• **Work to be completed**
From the article about Elon Musk and a British cave diver, list the three events that the text says came before Musk "apologised for the remark last month".
+++ Quoted passage
‘Strange he hasn’t sued me’: Elon Musk reignites storm over ‘pedo’ claims against UK cave diver
Musk was responding to another critic on Twitter on Tuesday night when he appeared to reaffirm the accusation’
Elon Musk appears to have doubled down on his claim that a British cave diver who was instrumental in freeing a group of Thai boys trapped in a cave is a “pedo”.
The Tesla CEO was widely criticised last month for making the unfounded allegation against Vernon Unsworth, who was part of an international team that freed the young footballers and their adult coach from the Tham Luang cave complex in northern Thailand.
Unsworth had criticised a mini-submarine that Musk had delivered for the rescue as impractical and said he could “stick [it] where it hurts”. Musk responded by calling Unsworth a “pedo guy”, later tweeting: “Bet ya a signed dollar it’s true.” He deleted both tweets soon after.
He has never presented any evidence for the allegation nor claimed to have any.
He apologised for the remark last month after Unsworth threatened to sue, Tesla shares dived and the company’s investors issued an open letter demanding Musk apologise.
Musk was responding to another critic on Twitter on Tuesday night when he appeared to reaffirm the accusation. “You don’t think it’s strange [Unsworth] hasn’t sued me? He was offered free legal services,” he wrote.
“Did you investigate at all? I’m guessing answer is no. Why?” he wrote in subsequent tweets that are still online.
Unsworth told Sky News on Wednesday that he could not comment on Musk’s latest tweets, but added: “It’s all being dealt with, that’s all I can say.”
Musk has been under pressure from Telsa investors over his erratic behaviour on social media.
His return to Twitter, coming just days after abandoning a plan of taking Tesla private, is likely to renew concerns about the entrepreneur’s impulsiveness.
He told The New York Times this month the past year had been “excruciating” and the “most difficult and painful of my career”, claiming he had been working up to 120 hours a week and neglecting his health and family.
++++++
+++ Information shown
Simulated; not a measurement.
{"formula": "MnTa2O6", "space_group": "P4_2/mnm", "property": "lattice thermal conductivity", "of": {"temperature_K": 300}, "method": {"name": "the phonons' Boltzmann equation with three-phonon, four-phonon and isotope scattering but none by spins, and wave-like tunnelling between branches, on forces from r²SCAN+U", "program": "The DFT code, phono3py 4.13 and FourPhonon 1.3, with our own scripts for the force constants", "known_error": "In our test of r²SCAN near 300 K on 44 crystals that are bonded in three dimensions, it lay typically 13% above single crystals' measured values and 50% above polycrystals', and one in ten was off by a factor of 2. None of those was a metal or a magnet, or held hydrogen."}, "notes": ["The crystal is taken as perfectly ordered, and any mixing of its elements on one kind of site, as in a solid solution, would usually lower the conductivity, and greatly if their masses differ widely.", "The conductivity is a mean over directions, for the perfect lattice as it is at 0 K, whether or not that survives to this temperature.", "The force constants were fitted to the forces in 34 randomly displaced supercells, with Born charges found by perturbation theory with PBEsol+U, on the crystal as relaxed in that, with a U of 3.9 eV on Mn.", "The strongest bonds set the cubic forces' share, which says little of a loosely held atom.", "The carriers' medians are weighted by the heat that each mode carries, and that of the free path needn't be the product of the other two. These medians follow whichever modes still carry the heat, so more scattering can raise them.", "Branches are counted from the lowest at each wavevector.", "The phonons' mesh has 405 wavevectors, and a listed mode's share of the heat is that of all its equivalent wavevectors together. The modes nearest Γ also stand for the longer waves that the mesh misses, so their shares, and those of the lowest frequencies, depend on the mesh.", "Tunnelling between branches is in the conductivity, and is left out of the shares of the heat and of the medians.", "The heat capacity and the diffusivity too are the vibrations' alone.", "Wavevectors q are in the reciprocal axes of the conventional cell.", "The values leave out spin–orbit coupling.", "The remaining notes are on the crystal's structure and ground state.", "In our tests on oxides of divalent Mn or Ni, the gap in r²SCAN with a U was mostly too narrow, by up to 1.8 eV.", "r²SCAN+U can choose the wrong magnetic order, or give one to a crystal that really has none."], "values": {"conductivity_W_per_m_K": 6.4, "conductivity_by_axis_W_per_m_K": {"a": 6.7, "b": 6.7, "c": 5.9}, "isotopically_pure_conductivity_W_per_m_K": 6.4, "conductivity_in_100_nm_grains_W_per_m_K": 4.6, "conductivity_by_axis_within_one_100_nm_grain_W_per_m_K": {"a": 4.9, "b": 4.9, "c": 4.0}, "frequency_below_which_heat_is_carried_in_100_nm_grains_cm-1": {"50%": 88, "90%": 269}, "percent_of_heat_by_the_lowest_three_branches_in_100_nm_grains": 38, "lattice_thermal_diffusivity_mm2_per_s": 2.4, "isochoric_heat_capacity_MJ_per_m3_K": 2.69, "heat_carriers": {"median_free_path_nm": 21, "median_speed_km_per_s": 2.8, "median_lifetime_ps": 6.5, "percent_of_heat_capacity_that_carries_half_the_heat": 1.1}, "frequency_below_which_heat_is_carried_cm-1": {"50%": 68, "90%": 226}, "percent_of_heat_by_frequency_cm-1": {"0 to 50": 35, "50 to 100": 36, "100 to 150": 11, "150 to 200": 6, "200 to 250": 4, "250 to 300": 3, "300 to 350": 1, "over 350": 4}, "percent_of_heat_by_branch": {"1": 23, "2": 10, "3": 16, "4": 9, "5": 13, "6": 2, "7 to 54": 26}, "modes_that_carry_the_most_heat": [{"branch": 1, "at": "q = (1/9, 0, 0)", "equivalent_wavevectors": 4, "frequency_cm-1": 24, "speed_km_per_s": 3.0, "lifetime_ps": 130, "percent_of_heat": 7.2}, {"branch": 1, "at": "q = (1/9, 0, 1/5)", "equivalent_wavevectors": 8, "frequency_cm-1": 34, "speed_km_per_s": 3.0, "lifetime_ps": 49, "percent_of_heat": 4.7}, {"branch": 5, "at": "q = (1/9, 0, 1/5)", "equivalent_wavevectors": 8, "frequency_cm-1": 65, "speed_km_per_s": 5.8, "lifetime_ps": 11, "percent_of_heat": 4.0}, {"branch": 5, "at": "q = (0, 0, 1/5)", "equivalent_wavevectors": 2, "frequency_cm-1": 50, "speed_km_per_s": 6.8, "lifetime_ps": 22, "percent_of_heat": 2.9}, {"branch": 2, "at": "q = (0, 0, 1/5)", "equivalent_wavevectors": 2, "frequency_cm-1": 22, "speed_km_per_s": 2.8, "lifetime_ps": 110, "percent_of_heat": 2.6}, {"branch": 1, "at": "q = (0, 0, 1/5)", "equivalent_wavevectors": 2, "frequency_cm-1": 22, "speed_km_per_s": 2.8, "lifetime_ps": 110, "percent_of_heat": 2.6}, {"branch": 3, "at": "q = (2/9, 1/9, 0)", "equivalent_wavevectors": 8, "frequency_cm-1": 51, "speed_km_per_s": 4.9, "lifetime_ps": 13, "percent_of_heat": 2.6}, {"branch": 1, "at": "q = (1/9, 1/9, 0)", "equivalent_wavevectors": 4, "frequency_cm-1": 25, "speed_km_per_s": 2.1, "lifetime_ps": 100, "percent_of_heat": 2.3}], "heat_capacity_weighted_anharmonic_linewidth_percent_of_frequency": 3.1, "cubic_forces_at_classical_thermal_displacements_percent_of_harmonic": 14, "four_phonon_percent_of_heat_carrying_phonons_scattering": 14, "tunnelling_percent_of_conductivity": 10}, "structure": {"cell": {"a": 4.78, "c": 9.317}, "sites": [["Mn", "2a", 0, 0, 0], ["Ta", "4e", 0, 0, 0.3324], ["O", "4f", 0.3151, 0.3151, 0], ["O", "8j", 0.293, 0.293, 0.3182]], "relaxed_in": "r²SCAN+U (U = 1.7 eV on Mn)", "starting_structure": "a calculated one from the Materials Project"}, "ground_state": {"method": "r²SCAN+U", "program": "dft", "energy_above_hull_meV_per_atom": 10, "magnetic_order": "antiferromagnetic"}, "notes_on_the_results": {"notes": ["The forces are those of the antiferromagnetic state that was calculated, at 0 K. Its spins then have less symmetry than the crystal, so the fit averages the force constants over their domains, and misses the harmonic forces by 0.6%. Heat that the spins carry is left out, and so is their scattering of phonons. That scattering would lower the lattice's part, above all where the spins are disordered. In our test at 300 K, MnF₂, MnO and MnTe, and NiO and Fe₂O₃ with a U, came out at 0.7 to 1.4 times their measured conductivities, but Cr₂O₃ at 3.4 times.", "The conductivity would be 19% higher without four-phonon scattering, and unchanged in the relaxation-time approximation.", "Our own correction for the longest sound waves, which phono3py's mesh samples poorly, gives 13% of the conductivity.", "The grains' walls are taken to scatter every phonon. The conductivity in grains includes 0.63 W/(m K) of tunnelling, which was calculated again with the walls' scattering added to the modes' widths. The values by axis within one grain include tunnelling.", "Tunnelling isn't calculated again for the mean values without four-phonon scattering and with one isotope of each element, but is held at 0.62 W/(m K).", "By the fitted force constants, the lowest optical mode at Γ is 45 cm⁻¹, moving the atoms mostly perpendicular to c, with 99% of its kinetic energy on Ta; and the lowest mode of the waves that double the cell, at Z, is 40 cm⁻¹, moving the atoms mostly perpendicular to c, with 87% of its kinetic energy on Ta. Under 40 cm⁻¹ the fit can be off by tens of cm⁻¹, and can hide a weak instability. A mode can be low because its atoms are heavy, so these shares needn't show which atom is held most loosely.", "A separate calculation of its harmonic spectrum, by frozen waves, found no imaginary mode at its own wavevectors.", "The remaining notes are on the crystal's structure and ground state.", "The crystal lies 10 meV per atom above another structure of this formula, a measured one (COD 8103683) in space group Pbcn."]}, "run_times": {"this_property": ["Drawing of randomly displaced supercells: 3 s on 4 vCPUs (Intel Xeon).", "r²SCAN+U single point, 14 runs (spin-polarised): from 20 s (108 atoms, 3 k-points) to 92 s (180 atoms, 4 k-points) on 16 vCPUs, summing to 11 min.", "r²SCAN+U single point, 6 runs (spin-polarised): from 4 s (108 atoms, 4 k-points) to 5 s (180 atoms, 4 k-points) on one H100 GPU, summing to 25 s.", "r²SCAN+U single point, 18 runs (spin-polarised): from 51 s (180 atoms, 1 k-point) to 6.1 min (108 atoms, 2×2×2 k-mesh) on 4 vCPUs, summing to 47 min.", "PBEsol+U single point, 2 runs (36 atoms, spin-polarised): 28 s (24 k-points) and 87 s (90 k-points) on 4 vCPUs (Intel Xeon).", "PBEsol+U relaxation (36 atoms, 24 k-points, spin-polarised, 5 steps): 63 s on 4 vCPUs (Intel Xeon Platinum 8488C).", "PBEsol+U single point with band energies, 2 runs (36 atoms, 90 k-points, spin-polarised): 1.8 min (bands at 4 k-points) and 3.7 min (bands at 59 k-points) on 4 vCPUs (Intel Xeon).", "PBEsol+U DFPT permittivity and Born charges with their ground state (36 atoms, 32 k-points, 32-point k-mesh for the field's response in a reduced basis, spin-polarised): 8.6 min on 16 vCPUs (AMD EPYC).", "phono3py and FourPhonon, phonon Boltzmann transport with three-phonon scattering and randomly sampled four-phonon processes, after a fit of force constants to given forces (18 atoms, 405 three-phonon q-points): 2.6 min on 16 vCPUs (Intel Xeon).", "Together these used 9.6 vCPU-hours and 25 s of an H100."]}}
++++++
+++ Information shown
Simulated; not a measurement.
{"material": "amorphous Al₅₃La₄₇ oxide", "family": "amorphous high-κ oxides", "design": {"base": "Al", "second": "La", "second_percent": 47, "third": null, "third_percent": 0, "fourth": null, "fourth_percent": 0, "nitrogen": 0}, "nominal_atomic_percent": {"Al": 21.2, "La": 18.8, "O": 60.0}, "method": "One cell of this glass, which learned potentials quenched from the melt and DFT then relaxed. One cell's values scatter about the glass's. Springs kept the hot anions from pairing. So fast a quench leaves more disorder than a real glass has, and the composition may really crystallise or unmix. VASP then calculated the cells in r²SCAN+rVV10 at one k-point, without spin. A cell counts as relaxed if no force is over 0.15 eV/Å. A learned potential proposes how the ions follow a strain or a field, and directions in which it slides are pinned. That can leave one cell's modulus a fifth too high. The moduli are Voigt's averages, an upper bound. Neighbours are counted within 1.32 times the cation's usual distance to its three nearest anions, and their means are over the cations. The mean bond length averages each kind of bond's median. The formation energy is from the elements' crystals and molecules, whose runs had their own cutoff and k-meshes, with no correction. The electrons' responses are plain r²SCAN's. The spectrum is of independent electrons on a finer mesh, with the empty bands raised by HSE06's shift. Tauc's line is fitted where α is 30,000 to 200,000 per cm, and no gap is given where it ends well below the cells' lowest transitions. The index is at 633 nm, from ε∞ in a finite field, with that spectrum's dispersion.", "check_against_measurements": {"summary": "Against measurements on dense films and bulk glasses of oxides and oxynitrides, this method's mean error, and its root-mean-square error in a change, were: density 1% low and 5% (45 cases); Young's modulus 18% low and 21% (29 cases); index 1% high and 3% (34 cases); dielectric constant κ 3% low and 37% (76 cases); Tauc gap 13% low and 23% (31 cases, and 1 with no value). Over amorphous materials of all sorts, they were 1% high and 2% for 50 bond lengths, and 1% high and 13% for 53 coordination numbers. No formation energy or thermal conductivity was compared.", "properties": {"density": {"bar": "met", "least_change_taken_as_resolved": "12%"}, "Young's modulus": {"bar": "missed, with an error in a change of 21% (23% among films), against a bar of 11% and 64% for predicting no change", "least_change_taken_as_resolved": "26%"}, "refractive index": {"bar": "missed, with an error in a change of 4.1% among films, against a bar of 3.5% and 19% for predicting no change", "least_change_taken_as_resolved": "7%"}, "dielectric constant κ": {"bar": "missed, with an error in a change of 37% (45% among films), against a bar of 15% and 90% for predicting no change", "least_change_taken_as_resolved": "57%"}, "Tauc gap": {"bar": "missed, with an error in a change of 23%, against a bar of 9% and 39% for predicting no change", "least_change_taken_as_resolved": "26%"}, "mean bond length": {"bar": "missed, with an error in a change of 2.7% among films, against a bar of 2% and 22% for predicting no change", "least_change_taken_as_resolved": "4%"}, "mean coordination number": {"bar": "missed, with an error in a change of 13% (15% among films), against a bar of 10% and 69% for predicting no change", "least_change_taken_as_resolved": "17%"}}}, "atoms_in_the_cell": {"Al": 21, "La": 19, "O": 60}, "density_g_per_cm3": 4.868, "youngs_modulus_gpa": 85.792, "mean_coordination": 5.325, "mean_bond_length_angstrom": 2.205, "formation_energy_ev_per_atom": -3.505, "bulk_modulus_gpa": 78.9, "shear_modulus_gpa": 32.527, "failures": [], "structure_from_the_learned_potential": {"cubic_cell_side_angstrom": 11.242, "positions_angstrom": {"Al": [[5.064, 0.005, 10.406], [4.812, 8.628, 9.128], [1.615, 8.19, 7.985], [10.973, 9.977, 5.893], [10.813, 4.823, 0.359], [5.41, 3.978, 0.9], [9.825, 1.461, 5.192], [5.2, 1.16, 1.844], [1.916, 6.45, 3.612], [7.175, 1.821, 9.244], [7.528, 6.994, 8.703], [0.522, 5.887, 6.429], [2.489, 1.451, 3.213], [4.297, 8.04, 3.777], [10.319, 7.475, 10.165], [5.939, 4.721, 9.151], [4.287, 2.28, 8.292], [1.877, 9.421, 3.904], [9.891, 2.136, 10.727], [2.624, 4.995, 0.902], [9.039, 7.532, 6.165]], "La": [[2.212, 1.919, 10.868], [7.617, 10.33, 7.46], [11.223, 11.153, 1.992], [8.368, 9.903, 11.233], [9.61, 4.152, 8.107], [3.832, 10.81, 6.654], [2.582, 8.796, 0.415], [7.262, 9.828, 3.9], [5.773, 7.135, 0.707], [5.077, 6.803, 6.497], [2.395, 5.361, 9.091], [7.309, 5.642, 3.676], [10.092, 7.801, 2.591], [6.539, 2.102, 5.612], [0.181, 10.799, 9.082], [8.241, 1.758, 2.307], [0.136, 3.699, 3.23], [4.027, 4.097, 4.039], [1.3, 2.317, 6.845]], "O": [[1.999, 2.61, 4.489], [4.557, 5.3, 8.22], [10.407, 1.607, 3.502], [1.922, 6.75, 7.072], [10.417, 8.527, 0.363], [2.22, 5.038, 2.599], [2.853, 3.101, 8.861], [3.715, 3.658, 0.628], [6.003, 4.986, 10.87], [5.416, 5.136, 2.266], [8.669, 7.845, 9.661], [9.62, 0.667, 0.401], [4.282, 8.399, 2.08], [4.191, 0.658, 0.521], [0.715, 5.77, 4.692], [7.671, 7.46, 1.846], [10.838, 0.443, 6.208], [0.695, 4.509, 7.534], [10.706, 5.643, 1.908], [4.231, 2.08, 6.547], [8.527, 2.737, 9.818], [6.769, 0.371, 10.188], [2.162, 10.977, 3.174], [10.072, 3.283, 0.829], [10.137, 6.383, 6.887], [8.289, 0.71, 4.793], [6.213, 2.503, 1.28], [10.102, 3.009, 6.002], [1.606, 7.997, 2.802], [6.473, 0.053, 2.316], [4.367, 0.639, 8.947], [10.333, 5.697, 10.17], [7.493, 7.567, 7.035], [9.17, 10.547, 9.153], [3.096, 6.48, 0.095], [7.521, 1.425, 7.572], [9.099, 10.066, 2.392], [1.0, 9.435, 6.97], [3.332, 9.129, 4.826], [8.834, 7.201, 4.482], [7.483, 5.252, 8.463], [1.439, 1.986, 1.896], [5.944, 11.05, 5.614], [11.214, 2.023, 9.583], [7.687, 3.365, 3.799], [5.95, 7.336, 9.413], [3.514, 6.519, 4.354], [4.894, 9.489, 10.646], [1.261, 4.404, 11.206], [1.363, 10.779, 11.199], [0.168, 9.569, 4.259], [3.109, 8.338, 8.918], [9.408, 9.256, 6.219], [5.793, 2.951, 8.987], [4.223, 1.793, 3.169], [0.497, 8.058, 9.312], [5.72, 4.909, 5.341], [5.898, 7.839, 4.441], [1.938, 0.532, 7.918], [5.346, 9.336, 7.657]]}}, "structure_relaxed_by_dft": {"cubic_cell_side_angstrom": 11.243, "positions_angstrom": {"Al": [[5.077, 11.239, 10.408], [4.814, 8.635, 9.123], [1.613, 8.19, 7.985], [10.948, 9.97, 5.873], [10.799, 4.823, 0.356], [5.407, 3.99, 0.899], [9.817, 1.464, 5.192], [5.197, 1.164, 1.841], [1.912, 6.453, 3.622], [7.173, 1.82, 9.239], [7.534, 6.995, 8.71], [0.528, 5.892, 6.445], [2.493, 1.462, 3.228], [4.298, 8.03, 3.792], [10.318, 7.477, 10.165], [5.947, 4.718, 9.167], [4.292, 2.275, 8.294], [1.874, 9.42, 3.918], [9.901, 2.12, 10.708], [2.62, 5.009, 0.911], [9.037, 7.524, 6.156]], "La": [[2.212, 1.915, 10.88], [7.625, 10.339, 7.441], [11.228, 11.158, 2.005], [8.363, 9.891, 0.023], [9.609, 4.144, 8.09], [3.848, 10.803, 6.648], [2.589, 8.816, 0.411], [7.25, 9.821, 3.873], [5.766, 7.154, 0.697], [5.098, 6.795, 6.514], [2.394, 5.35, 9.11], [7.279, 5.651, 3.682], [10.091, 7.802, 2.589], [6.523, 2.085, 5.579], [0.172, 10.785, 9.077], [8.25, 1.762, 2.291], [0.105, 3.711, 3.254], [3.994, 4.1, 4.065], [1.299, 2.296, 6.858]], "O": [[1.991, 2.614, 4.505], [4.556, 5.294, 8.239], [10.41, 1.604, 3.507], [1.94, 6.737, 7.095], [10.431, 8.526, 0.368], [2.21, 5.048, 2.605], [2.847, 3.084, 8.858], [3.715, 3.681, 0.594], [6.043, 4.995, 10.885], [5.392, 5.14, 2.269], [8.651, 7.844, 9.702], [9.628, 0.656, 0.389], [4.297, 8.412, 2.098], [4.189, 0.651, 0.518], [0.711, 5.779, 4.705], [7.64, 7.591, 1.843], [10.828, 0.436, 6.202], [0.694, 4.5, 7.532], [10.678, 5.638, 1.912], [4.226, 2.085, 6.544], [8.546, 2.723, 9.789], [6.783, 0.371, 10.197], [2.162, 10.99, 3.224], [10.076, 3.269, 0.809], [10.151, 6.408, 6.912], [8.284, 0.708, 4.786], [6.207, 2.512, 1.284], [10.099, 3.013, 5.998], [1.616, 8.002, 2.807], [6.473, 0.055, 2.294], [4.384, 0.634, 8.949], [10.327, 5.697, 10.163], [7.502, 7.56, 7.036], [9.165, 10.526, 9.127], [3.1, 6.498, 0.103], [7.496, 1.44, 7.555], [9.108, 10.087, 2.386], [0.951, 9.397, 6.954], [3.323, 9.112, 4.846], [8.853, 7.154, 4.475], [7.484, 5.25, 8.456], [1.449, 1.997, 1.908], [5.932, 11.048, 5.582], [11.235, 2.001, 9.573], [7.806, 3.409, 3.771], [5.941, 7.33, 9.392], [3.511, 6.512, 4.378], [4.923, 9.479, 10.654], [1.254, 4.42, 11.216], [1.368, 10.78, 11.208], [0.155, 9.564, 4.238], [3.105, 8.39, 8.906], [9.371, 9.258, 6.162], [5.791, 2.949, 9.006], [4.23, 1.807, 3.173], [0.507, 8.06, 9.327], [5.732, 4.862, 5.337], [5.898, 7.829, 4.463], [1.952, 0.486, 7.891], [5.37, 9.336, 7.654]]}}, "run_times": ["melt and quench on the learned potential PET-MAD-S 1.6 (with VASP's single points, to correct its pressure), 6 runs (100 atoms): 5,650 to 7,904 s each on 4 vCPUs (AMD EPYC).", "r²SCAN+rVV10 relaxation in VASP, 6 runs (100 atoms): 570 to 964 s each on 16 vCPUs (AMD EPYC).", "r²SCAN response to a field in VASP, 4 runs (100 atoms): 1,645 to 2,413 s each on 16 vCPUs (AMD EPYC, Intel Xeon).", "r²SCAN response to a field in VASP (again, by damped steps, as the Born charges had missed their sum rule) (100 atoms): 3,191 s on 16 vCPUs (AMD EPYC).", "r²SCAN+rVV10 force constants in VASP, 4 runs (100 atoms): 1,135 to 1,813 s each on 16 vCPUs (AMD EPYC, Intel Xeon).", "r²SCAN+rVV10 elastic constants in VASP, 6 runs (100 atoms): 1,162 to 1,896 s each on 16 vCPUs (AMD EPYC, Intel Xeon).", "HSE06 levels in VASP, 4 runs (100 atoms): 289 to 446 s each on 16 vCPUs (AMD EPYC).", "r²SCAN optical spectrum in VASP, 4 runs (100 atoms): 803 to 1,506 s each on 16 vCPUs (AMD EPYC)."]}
++++++
• **Written response**
- Unsworth threatened to sue.
- Tesla shares dived.
- The company's investors issued an open letter demanding Musk apologise.